(What you need to do):
Use the passage on 6D pose estimation and point clouds to answer these short questions, please.
1. What two kinds of cost are included in the learning costs of retraining?
2. Which three properties of the point cloud make its feature extraction a challenge?
3. Which layer did PointNet use to extract global information of the point cloud?

These methods achieve high accuracy in 6D pose estimation but do not demonstrate the ability of domain adaptation. The networks of these methods mostly need to be optimized for a single model in the training dataset, which will result in a significant decrease in accuracy when facing objects that have not been optimized. This is unsuitable for the indoor environment’s complex and ever-changing objects. When mobile robots require estimating more pose of the objects, they need to be retrained, which undoubtedly brings expensive learning costs, including time and computational costs.

In reverse engineering, the Point Cloud is a collection of point data on the surface of an object obtained by measuring instruments. Due to its disorder, discreteness, and non-structure, the feature extraction of the point cloud is a challenge. PointNet pioneered the deep learning of the point cloud, which utilized MLP to ascending dimension the feature and a Max pooling layer to extract global information of the point cloud [16], followed by PointNet $++$ , the idea of grouping is used to extract local features by PointNet and then aggregate the global features in the end [17]. scholars in various fields optimized and improved the method based on PointNet and PointNet $++$ for different tasks, and achieved satisfactory results in 3D point cloud object detection [18], semantic segmentation [19], classification [20] and so on.

(Data below):
"HSE06-D3(BJ)": -0.46, "rev-vdW-DF2": -0.2, "RPBE": 0.38, "ωB97M-V": -0.29}, "agreement": "The slab's 4 methods with dispersion agree on the sign, and span 0.26 eV, or 100% of r²SCAN+rVV10's value. RPBE, without dispersion, has the opposite sign to r²SCAN+rVV10.", "zero_point_term_to_add_eV": {"r²SCAN+rVV10": 0.05}}, {"quantity": "reverse barrier", "definition": "The energy of the saddle less that of the path's end.", "eV": {"r²SCAN+rVV10": 2.9, "HSE06-D3(BJ)": 2.91, "rev-vdW-DF2": 2.8, "RPBE": 2.63, "ωB97M-V": 3.04}, "agreement": "The slab's 4 methods with dispersion span 0.24 eV, or 8% of r²SCAN+rVV10's value.", "zero_point_term_to_add_eV": {"r²SCAN+rVV10": -0.04}}, {"quantity": "largest rise", "definition": "Each method's own largest rise from one state to a later one, between the reactants and the products, among the states that it calculated. In r²SCAN+rVV10 it's from the path's start to the saddle.", "eV": {"r²SCAN+rVV10": 0.23, "HSE06-D3(BJ)": 0.19, "rev-vdW-DF2": 0.26, "RPBE": 0.38, "ωB97M-V": 0.26}, "agreement": "The slab's 4 methods with dispersion span 0.07 eV, or 30% of r²SCAN+rVV10's value.", "zero_point_term_to_add_eV": {"r²SCAN+rVV10": 0.01}}, {"quantity": "adsorption energy", "definition": "The energy of the path's start less that of the reactants apart. It's negative where the gas binds, before it reacts. Only places near the reacting sites were searched.", "eV": {"r²SCAN+rVV10": -0.49, "HSE06-D3(BJ)": -0.65, "rev-vdW-DF2": -0.45, "RPBE": 0.21, "ωB97M-V": -0.55}, "agreement": "The slab's 4 methods with dispersion agree on the sign, and span 0.20 eV, or 41% of r²SCAN+rVV10's value. RPBE, without dispersion, has the opposite sign to r²SCAN+rVV10.", "zero_point_term_to_add_eV": {"r²SCAN+rVV10": 0.04}}, {"quantity": "reaction energy", "definition": "The energy of the path's end less that of the reactants apart. It's negative where the step releases energy. The product is the minimum in which this path ends, and may not be the lowest.", "eV": {"r²SCAN+rVV10": -3.16, "HSE06-D3(BJ)": -3.36, "rev-vdW-DF2": -2.99, "RPBE": -2.24, "ωB97M-V": -3.33}, "agreement": "The slab's 4 methods with dispersion agree on the sign, and span 0.37 eV, or 12% of r²SCAN+rVV10's value. RPBE, without dispersion, has the same sign as r²SCAN+rVV10.", "zero_point_term_to_add_eV": {"r²SCAN+rVV10": 0.1}}], "rate_constants": {"about": "log₁₀ of rates in s⁻¹ over one saddle at one site, by harmonic transition-state theory. Each takes its method's energies, and r²SCAN+rVV10's quantum vibrations of the atoms that the zero-point terms cover, with those under 50 cm⁻¹ raised to that. The spread is that of the methods with dispersion. It isn't the whole error, since tunnelling, other paths, anharmonic motion and the other atoms' entropy are left out. None is given where a barrier is too low for the theory, or from a molecule that the method binds by under 3kT. They haven't been checked against measurements, and aren't rates of growth or etching.", "tables": [{"of": "From the gas over the saddle. It's for a free site and an ideal gas at 1 Torr, and holds while adsorbed molecules mostly desorb again. None is given where they would mostly fill the site.", "rates": [{"celsius": 1100, "log10_per_second": {"r²SCAN+rVV10": 2.1, "HSE06-D3(BJ)": 2.8, "rev-vdW-DF2": 1.8, "RPBE": -0.3, "ωB97M-V": 2.2}, "spread_in_decades": 1.0}, {"celsius": 1350, "log10_per_second": {"r²SCAN+rVV10": 2.1, "HSE06-D3(BJ)": 2.7, "rev-vdW-DF2": 1.9, "RPBE": 0.1, "ωB97M-V": 2.2}, "spread_in_decades": 0.8}, {"celsius": 1600, "log10_per_second": {"r²SCAN+rVV10": 2.1, "HSE06-D3(BJ)": 2.6, "rev-vdW-DF2": 1.9, "RPBE": 0.3, "ωB97M-V": 2.2}, "spread_in_decades": 0.7}]}, {"of": "From the path's start over the saddle. The molecule can desorb instead, so this doesn't rank gases by how readily they react.", "rates": [{"celsius": 1100, "log10_per_second": {"r²SCAN+rVV10": 10.7, "HSE06-D3(BJ)": 10.9, "rev-vdW-DF2": 10.6, "RPBE": null, "ωB97M-V": 10.6}, "spread_in_decades": 0.3}, {"celsius": 1350, "log10_per_second": {"r²SCAN+rVV10": 10.9, "HSE06-D3(BJ)": 11.0, "rev-vdW-DF2": null, "RPBE": null, "ωB97M-V": 10.8}}, {"celsius": 1600, "log10_per_second": {"r²SCAN+rVV10": null, "HSE06-D3(BJ)": 11.1, "rev-vdW-DF2": null, "RPBE": null, "ωB97M-V": 10.9}}]}, {"of": "Backwards from the path's end over the saddle.", "rates": [{"celsius": 1100, "log10_per_second": {"r²SCAN+rVV10": 2.5, "HSE06-D3(BJ)": 2.5, "rev-vdW-DF2": 2.9, "RPBE": 3.5, "ωB97M-V": 2.0}, "spread_in_decades": 0.9}, {"celsius": 1350, "log10_per_second": {"r²SCAN+rVV10": 4.2, "HSE06-D3(BJ)": 4.2, "rev-vdW-DF2": 4.5, "RPBE": 5.0, "ωB97M-V": 3.7}, "spread_in_decades": 0.8}, {"celsius": 1600, "log10_per_second": {"r²SCAN+rVV10": 5.4, "HSE06-D3(BJ)": 5.4, "rev-vdW-DF2": 5.7, "RPBE": 6.1, "ωB97M-V": 5.0}, "spread_in_decades": 0.7}]}]}, "states": {"about": "All of these are r²SCAN+rVV10's, unless a key names another method. An atom's number is its place in the cell, and a bonded neighbour is any atom within about 1.3 times the sum of the covalent radii, which at a saddle can be a mere contact. Energies count from the surface before the step, with any arriving gas far away. An imaginary wavenumber is from DFT's curvature along a direction that the optimiser's model gave, so its size is a lower limit. Stiff vibrations are the harmonic ones above 1300 cm⁻¹, of the atoms around the reacting bonds alone. A slab's gap and edges are those of the whole thin slab at its k-points, surface states and underside included, so they aren't the material's own. Those points omit Γ, so they can overstate even the slab's gap, and serve only to compare states. Where a molecule has no bound empty level, its LUMO is a state of its box. The dipole is the whole cell's, and is positive where its positive end is on top.", "in_order": [{"state": "the surface before the step", "is": "a minimum", "stiff_vibrations_per_cm": [2124, 3048], "bonded_neighbours_Å": {"C2": "Si19 1.74, Si18 1.82, Si22 1.85", "Si19": "C2 1.74, C3 1.83, C47 1.83"}, "bader_charges_e": {"C2": -2.78, "Si19": 2.72}, "gap_eV": {"r²SCAN+rVV10": 2.13, "HSE06-D3(BJ)": 2.8}, "band_edges_from_the_vacuum_eV": {"r²SCAN+rVV10": {"highest_filled": -4.41, "lowest_empty": -2.27}, "HSE06-D3(BJ)": {"highest_filled": -4.8, "lowest_empty": -2.0}}, "dipole_e_Å": 2.28}, {"state": "the arriving gas", "is": "a molecule of SiCH₆", "lengths_Å": {"Si231–H236": 1.48}, "stiff_vibrations_per_cm": [1457, 1458, 2216, 2217, 2221, 3039, 3117, 3118], "bonded_neighbours_Å": {"Si231": "H238 1.48, H237 1.48, H236 1.48, C232 1.87", "H236": "Si231 1.48"}, "bader_charges_e": {"Si231": 2.81, "H236": -0.7}, "homo_lumo_gap_eV": {"r²SCAN+rVV10": 8.06, "HSE06-D3(BJ)": 8.33}}, {"state": "the path's start", "is": "a minimum", "energy_eV": -0.49, "lengths_Å": {"Si231–C2": 3.66, "H236–Si19": 1.9, "Si231–H236": 1.53}, "bonded_neighbours_Å": {"C2": "Si19 1.75, Si18 1.82, Si22 1.84", "Si19": "C2 1.75, C3 1.84, C47 1.85, H236 1.90", "Si231": "H237 1.48, H238 1.48, H236 1.53, C232 1.86", "H236": "Si231 1.53, Si19 1.90"}, "bader_charges_e": {"C2": -2.8, "Si19": 2.77, "Si231": 2.8, "H236": -0.73, "sum over the atoms from the gas": 0.01}, "gap_eV": {"r²SCAN+rVV10": 2.41, "HSE06-D3(BJ)": 3.04}, "dipole_e_Å": 2.53}, {"state": "the saddle", "is": "a saddle", "energy_eV": -0.26, "lengths_Å": {"Si231–C2": 2.69, "H236–Si19": 1.7, "Si231–H236": 1.63}, "angles_deg": {"H236–Si231–C2": 69, "Si231–H236–Si19": 110}, "imaginary_wavenumber_per_cm": 130, "bonded_neighbours_Å": {"C2": "Si19 1.77, Si18 1.83, Si22 1.85", "Si19": "H236 1.70, C2 1.77, C3 1.84, C47 1.85, Si231 2.73", "Si231": "H237 1.47, H238 1.47, H236 1.63, C232 1.88, Si19 2.73", "H236": "Si231 1.63, Si19 1.70"}, "bader_charges_e": {"C2": -2.78, "Si19": 2.85, "Si231": 2.77, "H236": -0.78, "sum over the atoms from the gas": -0.09}, "gap_eV": {"r²SCAN+rVV10": 2.7, "HSE06-D3(BJ)": 3.31}, "dipole_e_Å": 2.49}, {"state": "the path's end", "is": "a minimum", "energy_eV": -3.16, "lengths_Å": {"Si231–C2": 1.87, "H236–Si19": 1.5, "Si231–H236": 3.37}, "bonded_neighbours_Å": {"C2": "Si231 1.87, Si19 1.88, Si18 1.88, Si22 1.89", "Si19": "H236 1.50, C3 1.87, C47 1.88, C2 1.88", "Si231": "H237 1.49, H238 1.49, C2 1.87, C232 1.87", "H236": "Si19 1.50"}, "bader_charges_e": {"C2": -2.9, "Si19": 2.87, "Si231": 2.85, "H236": -0.71, "sum over the atoms from the gas": 0.0}, "gap_eV": {"r²SCAN+rVV10": 3.29, "HSE06-D3(BJ)": 3.9}, "dipole_e_Å": 2.36}]}, "structures": {"about": "Positions in Å of the reacting groups and the atoms that hold them, with the vacuum along +z. The minima and saddles are r²SCAN+rVV10's.", "the path's start": "C2 4.60 9.73 13.16; C3 7.69 9.74 13.12; Si18 3.11 8.89 12.53; Si19 6.09 9.13 12.46; Si22 4.61 11.47 12.57; C47 6.16 8.87 10.63; Si231 6.10 6.62 14.38; C232 7.22 5.14 14.35; H233 8.25 5.43 14.11; H234 7.22 4.65 15.32; H235 6.90 4.41 13.60; H236 6.22 7.32 13.03; H237 4.67 6.25 14.50; H238 6.49 7.61 15.40", "the saddle": "C2 4.60 9.73 13.16; C3 7.69 9.74 13.10; Si18 3.11 8.90 12.52; Si19 6.09 9.08 12.46; Si22 4.60 11.48 12.58; C47 6.16 8.86 10.62; Si231 5.46 7.72 14.74; C232 6.12 6.00 15.14; H233 7.19 5.93 14.93; H234 5.96 5.78 16.20; H235 5.61 5.23 14.55; H236 6.01 7.55 13.22; H237 4.02 7.69 15.04; H238 6.26 8.69 15.50", "the path's end": "C2 4.62 9.73 13.18; C3 7.69 9.73 13.12; Si18 3.08 8.87 12.52; Si19 6.15 8.87 12.51; Si22 4.61 11.51 12.53; C47 6.15 8.88 10.63; Si231 4.63 9.68 15.05; C232 4.99 7.98 15.75; H233 6.02 7.68 15.56; H234 4.84 8.00 16.84; H235 4.33 7.23 15.33; H236 6.14 7.46 13.01; H237 3.33 10.15 15.60; H238 5.65 10.63 15.59"}, "run_times": ["relaxations with the learned potential PET-MAD and D3(BJ) (230 atoms): 66 s on 8 vCPUs (AMD EPYC).", "search for the step's paths with the learned potential PET-MAD and D3(BJ) (238 atoms): 6,209 s on 16 vCPUs (AMD EPYC).", "r²SCAN+rVV10 relaxation in our DFT code, with the learned potential PET-MAD choosing the steps, 4 runs (230 to 238 atoms): 80 to 181 s each on 16 vCPUs (AMD EPYC, Intel Xeon).", "r²SCAN+rVV10 single point in our DFT code, with a search for lower electronic states, 7 runs (230 to 238 atoms): 132 to 612 s each on 16 vCPUs (AMD EPYC, AMD EPYC 9755, Intel Xeon).", "r²SCAN+rVV10 relaxation of a molecule in our DFT code, with the learned potential PET-MAD choosing the steps (8 atoms): 19 s on 8 vCPUs (AMD EPYC).", "r²SCAN+rVV10 single point of a molecule in our DFT code, with a search for lower electronic states (8 atoms): 18 s on 8 vCPUs (AMD EPYC).", "r²SCAN+rVV10 search for saddles and their ends in our DFT code, with the learned potential PET-MAD choosing the steps (238 atoms): 1,395 s on 16 vCPUs (AMD EPYC).", "rev-vdW-DF2 single point of a molecule in our DFT code, with a search for lower electronic states (8 atoms): 14 s on 8 vCPUs (AMD EPYC).", "RPBE single point of a molecule in our DFT code, with a search for lower electronic states (8 atoms): 9 s on 8 vCPUs (AMD EPYC).", "HSE06-D3(BJ) single point of a molecule in our DFT code, with a search for lower electronic states (8 atoms): 14 s on 8 vCPUs (AMD EPYC).", "ωB97M-V single point of a molecule in our DFT code, with a search for lower electronic states (8 atoms): 40 s on 8 vCPUs (AMD EPYC).", "rev-vdW-DF2 single point in our DFT code, with a search for lower electronic states (230 atoms): 135 s on 16 vCPUs (AMD EPYC).", "RPBE single point in our DFT code, with a search for lower electronic states (230 atoms): 126 s on 16 vCPUs (Intel Xeon).", "HSE06-D3(BJ) single point in our DFT code, with a search for lower electronic states (230 atoms): 30 s on one H200.", "ωB97M-V single point in our DFT code, with a search for lower electronic states (230 atoms): 111 s on one H200.", "rev-vdW-DF2 single points on 3 structures in our DFT code, with a search for lower electronic states (238 atoms): 277 s on 16 vCPUs (AMD EPYC).", "RPBE single points on 3 structures in our DFT code, with a search for lower electronic states (238 atoms): 223 s on 16 vCPUs (AMD EPYC).", "HSE06-D3(BJ) single points on 3 structures in our DFT code, with a search for lower electronic states (238 atoms): 3,018 s on 16 vCPUs (AMD EPYC).", "a run of our DFT code that needed more memory (238 atoms): 1,185 s on 16 vCPUs (AMD EPYC).", "ωB97M-V single points on 3 structures in our DFT code, with a search for lower electronic states (238 atoms): 11,283 s on 32 vCPUs (Intel Xeon).", "r²SCAN+rVV10 force constants by finite differences in our DFT code, 4 runs (230 to 238 atoms): 950 to 3,258 s each on 16 vCPUs (AMD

(Answer box):
1. Time and computational costs.
2. Its disorder, discreteness, and non-structure.
3. A Max pooling layer.